[clang] [clang][bytecode] Handle __builtin_memcmp (PR #119544)

Timm Baeder via cfe-commits cfe-commits at lists.llvm.org
Wed Dec 11 06:38:10 PST 2024


https://github.com/tbaederr updated https://github.com/llvm/llvm-project/pull/119544

>From b10358067fa9b4e4d05293be168092cd2ea43d12 Mon Sep 17 00:00:00 2001
From: =?UTF-8?q?Timm=20B=C3=A4der?= <tbaeder at redhat.com>
Date: Wed, 11 Dec 2024 12:35:29 +0100
Subject: [PATCH] [clang][bytecode] Handle __builtin_memcmp

---
 clang/lib/AST/ByteCode/BitcastBuffer.h        |  9 +++
 clang/lib/AST/ByteCode/InterpBuiltin.cpp      | 74 ++++++++++++++++++-
 .../lib/AST/ByteCode/InterpBuiltinBitCast.cpp |  6 +-
 clang/lib/AST/ByteCode/InterpBuiltinBitCast.h |  8 +-
 clang/test/AST/ByteCode/builtin-functions.cpp | 25 +++++++
 clang/test/SemaCXX/constexpr-string.cpp       |  2 +-
 6 files changed, 117 insertions(+), 7 deletions(-)

diff --git a/clang/lib/AST/ByteCode/BitcastBuffer.h b/clang/lib/AST/ByteCode/BitcastBuffer.h
index b1b6b9e5173a7c..d1d6ee39ad17bc 100644
--- a/clang/lib/AST/ByteCode/BitcastBuffer.h
+++ b/clang/lib/AST/ByteCode/BitcastBuffer.h
@@ -18,6 +18,8 @@ namespace interp {
 
 enum class Endian { Little, Big };
 
+struct Bytes;
+
 /// A quantity in bits.
 struct Bits {
   size_t N = 0;
@@ -30,6 +32,7 @@ struct Bits {
   bool isFullByte() const { return N % 8 == 0; }
   bool nonZero() const { return N != 0; }
   bool isZero() const { return N == 0; }
+  Bytes toBytes() const;
 
   Bits operator-(Bits Other) const { return Bits(N - Other.N); }
   Bits operator+(Bits Other) const { return Bits(N + Other.N); }
@@ -56,6 +59,11 @@ struct Bytes {
   Bits toBits() const { return Bits(N * 8); }
 };
 
+inline Bytes Bits::toBytes() const {
+  assert(isFullByte());
+  return Bytes(N / 8);
+}
+
 /// A bit range. Both Start and End are inclusive.
 struct BitRange {
   Bits Start;
@@ -83,6 +91,7 @@ struct BitcastBuffer {
 
   /// Returns the buffer size in bits.

** Exercise requirements **
In the patch email about handling __builtin_memcmp, which file under clang/test/SemaCXX is listed among the changed files? Please give only the file name, without its directory.

** The data **
When In3S4 (Cmmm) is calculated with PET-MAD-S 1.6 (machine-learned potential), the bulk modulus is 58 GPa.
When Cd3HgS2Te2 (Pm) is calculated with PBEsol, the volume is 29.4 Å³ per atom.
When CF4 (Cmc21) is calculated with rev-vdW-DF2, the calculated smallest direct gap is 9.024 eV.
When C18H12 (C2/c) is measured, the optical gap is 3.3 eV (20 K, transmission EELS). When C18H12 (C2/c) is calculated with SCAN+rVV10, the calculated band gap is 2.63 eV.
We ran r²SCAN on SrPdBr6 (R-3) (+2% uniaxial strain along [1-100]) and found that its energy relative to the unstrained cell is 0.579 meV/atom and its uniaxial stress, positive in tension is 0.314 GPa.
We ran GFN1-xTB (tight binding) on Ga3Al2P4Sb (Cm) and found that its volume is 22.8 Å³ per atom.
When FeCo2Sn (P4/mmm) is calculated with r²SCAN, the energy of formation is -0.02 eV per atom.
We ran PBEsol+DMFT on Y2ScMo9 (R-3m) and found that its largest lasting moment of a d shell in the paramagnet is 0.114 μB, its largest instantaneous moment of a d shell is 1.799 μB and its mass enhancement of the quasiparticles is 1.101.
We ran HSE06 on Cd6BeS3Te4 (R3m) and found that its calculated smallest direct gap is 0.948 eV.
When Al2Ti2O7 (C2/c) is calculated with r²SCAN, the energy of formation is -3.29 eV per atom.
When Pd3CuIn2 (P3m1) is calculated with HSE06, the calculated band gap is 0.00 eV.
When Co5Pt4Ni (Pmmm) is calculated with r2SCAN+rVV10, the energy of formation is -0.11 eV per atom.
We ran r²SCAN on Ni2TiO4 (Fd-3m) and found that its density is 5.281 g/cm³, its mean distance to the nearest neighbour is 1.905 Å, its lattice constant a is 8.324 Å and its mean distance from the Ni site to its 6 nearest neighbours is 2.057 Å.
We ran HSE06 on GeSi9C2 (P3m1) and found that its density of states within about 0.4 eV of the Fermi level is 0.067 states/eV per atom.
When Sr2CrNbO6 (C2/m) (spins alternating (110) planes) is calculated with r²SCAN (remark: doubtful: it includes the strain energy of another functional's geometry), the energy relative to the ferromagnetic start is -17.28 meV per Cr atom.
When NaGeBiTe3 (P3m1) is calculated with HSE06, the calculated smallest direct gap is 1.547 eV and the hole mass (harmonic mean over directions) is 0.440 m_e.
We ran PBEsol on AuBi2F8 (C2/m) and found that its density is 8.181 g/cm³, its mean distance to the nearest neighbour is 2.290 Å, its lattice constant a is 15.20 Å, its lattice constant b is 3.583 Å, its lattice constant c is 5.955 Å and its β of the conventional cell is 106.3 °.
We ran MS2 on AgSnTlS3 (Cmcm) (-0.8% biaxial strain in the (001) plane) and found that its calculated smallest direct gap is 0.616 eV.
We ran revTPSS on C8H18N2Te4 (C2/m) (at 2 GPa) and found that its mean electron mass is 1.16 electron masses.
When CH7Ga3O (P-1) (-2.4% biaxial strain in the (010) plane) is calculated with r2SCAN0, the calculated smallest direct gap is 4.692 eV.
We ran r²SCAN on LaZnHfAs3 (P21/m) (+1.2% uniaxial strain along [001]) and found that its density of states within about 0.4 eV of the Fermi level is 0.111 states/eV per atom, its energy relative to the unstrained cell is 0.892 meV/atom and its uniaxial stress, positive in tension is 1.004 GPa.
When Sc3Ga2Al2N7 (R3m) (on the lattice of Sc3In2Al2N7) is calculated with r2SCANh+SOC, the calculated band gap is 1.83 eV.
We ran r2SCAN+D3(BJ) on C6H4S4 (P-1) (remark: without LO-TO splitting) and found that its top optical phonon is 3225 cm⁻¹.
When Pd3Al (Pm-3m) is calculated with PET-MAD-S 1.6 (machine-learned potential), the longitudinal speed of sound in a polycrystal is 4.953 km/s, the transverse speed of sound in a polycrystal is 2.517 km/s and the elastic Debye temperature is 343.9 K.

** Result of this exercise **
constexpr-string.cpp